Second, it relies on the belief that the cost of a 51% attack is prohibitively high. The cost is estimated to be around $40 billion. While most individuals can’t afford this, Bitcoin’s biggest competitor can—governments. To think that governments will simply relinquish their monopoly on money when central banks can print the money to corrupt Bitcoin’s Blockchain is to succumb to wishful thinking, that those in power give up that power easily.

The third pillar is confidence in the size of the network. The belief is that Bitcoin’s network of users is so large that it will always be there, to prevent a total collapse in Bitcoin’s price, to keep the cost of a 51% attack high, and to attract more users. The problem is these notions are predicated on faith that Bitcoin’s short nine-year history has created an unalterable trajectory.

The majority of Bitcoin’s users don’t use Bitcoin but merely hold it hoping to get rich, which makes the network even more fragile than MySpace’s.

With MySpace, there was no cost to maintaining an account. But if the main motivation for Bitcoin holding is financial, if the price continues to fall, holders will leave the network far faster than MySpace users abandoned it. And as the public experiences first-hand the price of Bitcoin collapse, confidence that Bitcoin can store value will collapse, too. TJ


Confidence in a money without intrinsic value is tenuous, and history has shown that once it’s lost, it’s lost for good. No unbacked money has survived because human involvement always means human mismanagement, and holders of Bitcoin are in the early stages of discovering that now.

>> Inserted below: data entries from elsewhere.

ML-r2SCAN+U gives a neutral O vacancy in brownmillerite Ca2Fe2O5 (oxygen chemical potential at its upper limit) an energy of formation of 4.1 eV.
ML-DFT (r2SCAN) gives a neutral La vacancy in La2Zn3Si [Fmmm] (La-rich) an energy of formation of 3.7 eV.
ML-DFT (r2SCAN) predicts that a neutral Ag vacancy in AgRhZn2 [P4/mmm, no. 123] (silver chemical potential at its upper limit) has an energy of formation of 0.7 eV.
ML-DFT (r2SCAN) predicts that a neutral Ge vacancy in GeTi6 [P-6m2, no. 187] (germanium chemical potential at its upper limit) has an energy of formation of 3.5 eV.
ML-DFT (r2SCAN) predicts that a neutral N vacancy in Al2N3Y [P-3m1, no. 164] (nitrogen chemical potential at its upper limit) has an energy of formation of 3.3 eV.
ML-DFT (r2SCAN) gives a neutral O vacancy in CdGa2O2 [C2/m] (O-rich) an energy of formation of 4.0 eV.
ML-DFT (r2SCAN) gives a neutral Mg vacancy in Ga3Ge2Mg3Mn [P-62m, no. 189] (magnesium chemical potential at its upper limit) an energy of formation of 0.8 eV.
ML-r2SCAN+rVV10 predicts that a neutral Se vacancy in CuGaSe4Sn [I-4, no. 82] (selenium chemical potential at its upper limit) has an energy of formation of 1.9 eV.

# Predictions of a model fitted to DFT (not calculations)

Compound	Method	Interfacial energy σ [J/m2]
Ta2AlC on silicon(001), with Pt segregation	ML-r2SCAN meta-GGA	0.41
V3Ir on AlGaN2(000-1)	ML-r2SCAN meta-GGA	1.32
sodium on H-terminated diamond(111)	ML-r2SCAN meta-GGA	-0.78
titanium diboride on gallium antimonide (001)	ML-r2SCAN meta-GGA	2.34
indium triphosphide on gallium antimonide (001)	ML-r2SCAN meta-GGA	0.66
NbRh on Ga2AsP(110)	ML-r2SCAN meta-GGA	0.46
Nb3Au2 on GaN(000-1)	ML-r2SCAN meta-GGA	1.02
Y5Si3 on AlGaSb2(001)	ML-r2SCAN meta-GGA	-0.45
hafnium diboride on germanium(111)	ML-r2SCAN meta-GGA	1.93
ScNi2Ga on O-terminated diamond(110)	ML-r2SCAN meta-GGA	-2.47
Ni3Sn4 on Ga2AsP(001)	ML-r2SCAN meta-GGA	0.92
gadolinium disilicide on boron phosphide (110)	ML-r2SCAN meta-GGA	0.72
LaOs2 on O-terminated diamond(111)	ML-r2SCAN meta-GGA	-4.57
NbO on AlSb(001)	ML-r2SCAN meta-GGA	-0.82
LaGa2 on zinc sulfide (110)	ML-r2SCAN meta-GGA	-0.55
YIr2 on germanium(111)	ML-r2SCAN meta-GGA	0.28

But because Bitcoin and others like it are likely to fail doesn’t mean cryptocurrency technology also will. Unbacked cryptocurrencies are not an end in themselves but likely a transitional technology, to couple with real-world assets to allow trustless, encrypted transferrability of equity and other securities, government-enforced fiat, and hard assets of intrinsic value like gold, that to this point have had difficulty adapting to a modern age that’s increasingly less local and more digital.

Those who understand this will be able to sidestep the further losses coming in the crypto market.